Optimize ToString
implementation for integers by GuillaumeGomez · Pull Request #136264 · rust-lang/rust (original) (raw)
What benchmarks are we using to evaluate "make it faster"? I don't see results in this PR (and e.g. the description explicitly calls out not being sure how to check).
I posted a comparison with and without these changes in this comment. A lot less of assembly code is generated, however, just this difference is not enough to know the impact on performance. I wrote benchmarks but this is not my specialty and all I could get was a 1-2% performance difference (which is already significant, but did I write the benches correctly? That's another question).
Does the formatter flag checking not get optimized out after inlining? If not, maybe we can improve on that, for example by dispatching early on defaults or similar?
No and unless you add a new field to Formatter
allowing you to know that no field was updated and that the checks should be skipped, I don't see how you could get this optimization.

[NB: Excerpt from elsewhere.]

{"is_settled": false, "nearest_atoms_Å": {"Se": [2.52, 2.53, 2.58], "Ge": [2.54, 2.56, 2.56, 2.67]}, "largest_move_of_a_host_atom_Å": 1.09, "the_cell's_moment_μB": 1, "moment_on_the_guest_μB": 0.73, "highest_filled_orbital": {"eV": 0.29, "percent_on_the_guest": 16}, "lowest_empty_orbital": {"eV": 0.8, "percent_on_the_guest": 44}}, "-4": {"is_settled": false, "nearest_atoms_Å": {"Ge": [2.51, 2.52, 2.54, 2.63], "Se": [2.52, 2.54, 2.59]}, "largest_move_of_a_host_atom_Å": 1.17, "the_cell's_moment_μB": 0, "highest_filled_orbital": {"eV": 0.44, "percent_on_the_guest": 47}, "lowest_empty_orbital": {"eV": 1.03, "percent_on_the_guest": 31}}}}, "HSE06": {"moments_and_shares": "Hirshfeld's and Voronoi's, in our DFT code", "by_charge": {"+3": {"is_settled": false, "nearest_atoms_Å": {"Ge": [2.55, 2.59, 2.6, 3.12], "Se": [2.58, 2.58, 2.6]}, "largest_move_of_a_host_atom_Å": 0.85, "the_cell's_moment_μB": 3, "moment_on_the_guest_μB": 2.13, "highest_filled_orbital": {"eV": -0.32, "percent_on_the_guest": 19}, "lowest_empty_orbital": {"eV": 1.22, "percent_on_the_guest": 31}}, "+2": {"is_settled": false, "nearest_atoms_Å": {"Se": [2.49, 2.56, 2.58], "Ge": [2.56, 2.64, 2.67, 2.67]}, "largest_move_of_a_host_atom_Å": 0.86, "the_cell's_moment_μB": 2, "moment_on_the_guest_μB": 1.38, "highest_filled_orbital": {"eV": 0.08, "percent_on_the_guest": 24}, "lowest_empty_orbital": {"eV": 1.19, "percent_on_the_guest": 28}}, "+1": {"is_settled": false, "nearest_atoms_Å": {"Ge": [2.52, 2.54, 2.59, 2.59], "Se": [2.54, 2.56, 2.64]}, "largest_move_of_a_host_atom_Å": 0.86, "the_cell's_moment_μB": 1, "moment_on_the_guest_μB": 0.73, "highest_filled_orbital": {"eV": 0.3, "percent_on_the_guest": 34}, "lowest_empty_orbital": {"eV": 1.43, "percent_on_the_guest": 24}}, "-3": {"is_settled": false, "nearest_atoms_Å": {"Se": [2.51, 2.54, 2.56], "Ge": [2.53, 2.57, 2.58, 2.66]}, "largest_move_of_a_host_atom_Å": 1.1, "the_cell's_moment_μB": 1, "moment_on_the_guest_μB": 0.75, "highest_filled_orbital": {"eV": 0.28, "percent_on_the_guest": 10}, "lowest_empty_orbital": {"eV": 1.21, "percent_on_the_guest": 25}}, "-4": {"is_settled": false, "nearest_atoms_Å": {"Ge": [2.51, 2.51, 2.53, 2.63], "Se": [2.52, 2.54, 2.58]}, "largest_move_of_a_host_atom_Å": 1.17, "the_cell's_moment_μB": 0, "highest_filled_orbital": {"eV": 0.42, "percent_on_the_guest": 34}, "lowest_empty_orbital": {"eV": 1.43, "percent_on_the_guest": 16}}}}, "DD-RSH-CAM": {"moments_and_shares": "Hirshfeld's and Voronoi's, in our DFT code", "by_charge": {"+3": {"is_settled": false, "nearest_atoms_Å": {"Ge": [2.55, 2.6, 2.62, 3.06], "Se": [2.58, 2.58, 2.59]}, "largest_move_of_a_host_atom_Å": 0.85, "the_cell's_moment_μB": 3, "moment_on_the_guest_μB": 2.14, "highest_filled_orbital": {"eV": -0.33, "percent_on_the_guest": 12}, "lowest_empty_orbital": {"eV": 1.19, "percent_on_the_guest": 29}}, "+2": {"is_settled": false, "nearest_atoms_Å": {"Se": [2.49, 2.55, 2.57], "Ge": [2.57, 2.65, 2.68, 2.69]}, "largest_move_of_a_host_atom_Å": 0.86, "the_cell's_moment_μB": 2, "moment_on_the_guest_μB": 1.42, "highest_filled_orbital": {"eV": 0.07, "percent_on_the_guest": 16}, "lowest_empty_orbital": {"eV": 1.16, "percent_on_the_guest": 26}}, "+1": {"is_settled": false, "nearest_atoms_Å": {"Ge": [2.52, 2.55, 2.6, 2.6], "Se": [2.53, 2.56, 2.64]}, "largest_move_of_a_host_atom_Å": 0.85, "the_cell's_moment_μB": 1, "moment_on_the_guest_μB": 0.76, "highest_filled_orbital": {"eV": 0.29, "percent_on_the_guest": 33}, "lowest_empty_orbital": {"eV": 1.38, "percent_on_the_guest": 23}}, "-3": {"is_settled": false, "nearest_atoms_Å": {"Se": [2.51, 2.54, 2.56], "Ge": [2.55, 2.57, 2.59, 2.67]}, "largest_move_of_a_host_atom_Å": 1.08, "the_cell's_moment_μB": 1, "moment_on_the_guest_μB": 0.79, "highest_filled_orbital": {"eV": 0.29, "percent_on_the_guest": 10}, "lowest_empty_orbital": {"eV": 1.19, "percent_on_the_guest": 24}}}}}, "structure": {"host": {"relaxed_in": "r²SCAN+rVV10", "relaxed_by": "our DFT code", "cell": {"a": 10.967, "b": 3.797, "c": 4.549}, "sites": [["Ge", "4c", 0.1245, 0.25, 0.1161], ["Se", "4c", 0.3517, 0.25, 0.9891]], "starting_structure": "a measured one from the Crystallography Open Database"}, "defect_in_r²SCAN+rVV10": {"supercell_vectors_Å": [[0.0, -3.797, -9.098], [0.0, -11.391, 0.0], [-10.967, 0.0, -4.549]], "the_16_nearest_atoms_from_the_guest_by_charge_Å": {"+3, not settled": [["Se", 2.31, -0.16, -0.69], ["Se", -1.37, -1.97, -0.39], ["Se", -1.42, 2.04, -0.37], ["Ge", -1.23, 0.09, 2.23], ["Ge", -0.77, 0.73, -2.4], ["Ge", 1.78, 1.86, 0.97], ["Ge", 1.71, -2.11, 1.07], ["Se", -3.66, 0.0, 1.83], ["Ge", -0.96, -3.61, 1.89], ["Ge", 1.94, 1.73, -3.36], ["Se", -3.17, 0.02, -2.89], ["Se", 2.14, 3.73, -0.62], ["Se", -1.16, -1.83, 3.77], ["Ge", 1.83, -2.01, -3.44], ["Ge", -0.84, -3.73, -2.22], ["Se", -1.16, 1.95, 3.83]], "+2, not settled": [["Se", -1.45, -1.97, -0.52], ["Ge", -1.32, 0.07, 2.16], ["Se", -1.45, 2.05, -0.42], ["Se", 2.36, -0.07, -0.99], ["Ge", 1.84, 1.73, 0.74], ["Ge", -0.72, 0.75, -2.44], ["Ge", 1.75, -1.9, 0.76], ["Se", -3.72, -0.03, 1.61], ["Ge", -1.08, -3.66, 1.82], ["Ge", 1.86, 1.79, -3.46], ["Se", 2.07, 3.73, -0.69], ["Se", -1.3, -1.85, 3.69], ["Se", -3.19, 0.01, -2.96], ["Ge", 1.76, -1.99, -3.5], ["Se", 1.96, -0.1, 3.94], ["Se", -1.3, 1.93, 3.75]], "+1, not settled": [["Ge", -1.34, 0.06, 2.12], ["Se", -1.46, -2.0, -0.49], ["Ge", 1.76, 1.72, 0.6], ["Se", -1.47, 2.05, -0.5], ["Ge", 1.75, -1.81, 0.64], ["Ge", -0.67, 0.68, -2.42], ["Se", 2.38, -0.01, -1.18], ["Se", -3.73, -0.01, 1.54], ["Ge", -1.07, -3.64, 1.73], ["Ge", 1.86, 1.77, -3.41], ["Se", -1.34, -1.88, 3.64], ["Se", 1.89, -0.08, 3.89], ["Se", -3.18, -0.03, -2.98], ["Se", 2.05, 3.77, -0.77], ["Ge", 1.74, -1.97, -3.51], ["Se", -1.33, 1.91, 3.73]], "-3, not settled": [["Se", 2.03, -0.12, -1.5], ["Se", -1.65, -1.87, -0.41], ["Ge", 1.53, -1.33, 1.53], ["Ge", -1.38, 0.02, 2.15], ["Ge", 1.37, 1.95, 0.94], ["Se", -1.36, 2.18, -0.21], ["Ge", -0.66, 0.37, -2.56], ["Ge", 0.95, -1.52, -3.39], ["Se", -3.79, 0.1, 1.72], ["Se", 1.82, -0.19, 3.75], ["Ge", -1.18, -3.62, 1.77], ["Ge", -0.21, 3.71, 1.99], ["Ge", 1.81, 1.84, -3.4], ["Se", 1.83, -3.78, -0.75], ["Ge", -0.71, 2.96, -3.03], ["Se", -1.21, 1.93, 3.65]], "-4, not settled": [["Ge", -1.35, 0.03, 2.12], ["Ge", 1.29, 1.94, 0.97], ["Se", -1.61, -1.9, -0.42], ["Se", 2.04, -0.11, -1.51], ["Ge", 1.49, -1.42, 1.5], ["Se", -1.35, 2.19, -0.27], ["Ge", -0.59, 0.3, -2.55], ["Ge", 1.05, -1.54, -3.39], ["Se", -3.76, 0.1, 1.67], ["Se", 1.79, -0.23, 3.73], ["Ge", -1.16, -3.6, 1.8], ["Ge", -0.3, 3.71, 1.94], ["Ge", -0.66, 2.89, -2.98], ["Ge", 1.84, 1.86, -3.37], ["Se", 1.88, -3.77, -0.79], ["Se", -1.24, 1.95, 3.62]]}}}, "notes": {"on all the methods": ["Charges from +4 to −4 were calculated, in a supercell of 48 atoms whose images lie 9.9 Å apart. There, at one mean-value k-point, away from Γ, VASP relaxed 47 defect structures with PBEsol, and then, with r²SCAN+rVV10, the best at each charge that the defect held. A relaxation stops, often at its first step in the second functional, once it is predicted to gain under 4 meV more in the first or 8 meV in the second, and that gain is counted. One that runs out of steps may have up to 50 meV left. The size correction (after Kumagai and Oba) uses a static permittivity of 17 to 22 by axis.", "Each charge's spin was chosen at a k-point that splits degenerate levels, and in PBEsol unless another came close there, so a higher one may be the true one.", "Only its likeliest places were calculated, so a lower one may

I'm not personally convinced that having N different implementations (can you confirm all of the cases are at least equally covered by tests?) is worth what I'd expect to be marginal improvements (this is where concrete numbers would be useful to justify this), especially when I'd expect that in most cases if you want the fastest possible serialization, ToString is not what you want -- it's pretty unlikely that an owned String containing just the integer is all you need, and the moment you want more than that you're going to be reaching for e.g. itoa to avoid heap allocations etc.
I'm not convinced either but since the optimize_for_size
feature flag exists, I need to deal with it. As for test coverage, no idea for optimize_for_size
but the conversions are tested in the "normal" case. But in any case, this code doesn't change the behaviour of optimize_for_size
so on this side we're good.
Also, I'm not looking for the fastest implementation, I'm looking at improving the current situation which is really suboptimal. We could add a new write_into<W: Write>(self, &mut W)
method to have something as fast as itoa
, but that's a whole other discussion and I don't plan to start it. My plan ends with this PR. Also to be noted: with this PR, the only remaining difference with itoa
is that we don't allow to write an integer into a String, everything else is the exact same.
Anyway, the PR is ready, it has a visible impact on at least the generated assembly which is notably smaller by allowing to skip all Formatter
code. It doesn't change the behaviour of optimize_for_size
and adds a very small amount of code. Having this kind of small optimization in places like integers to string optimization is always very welcome.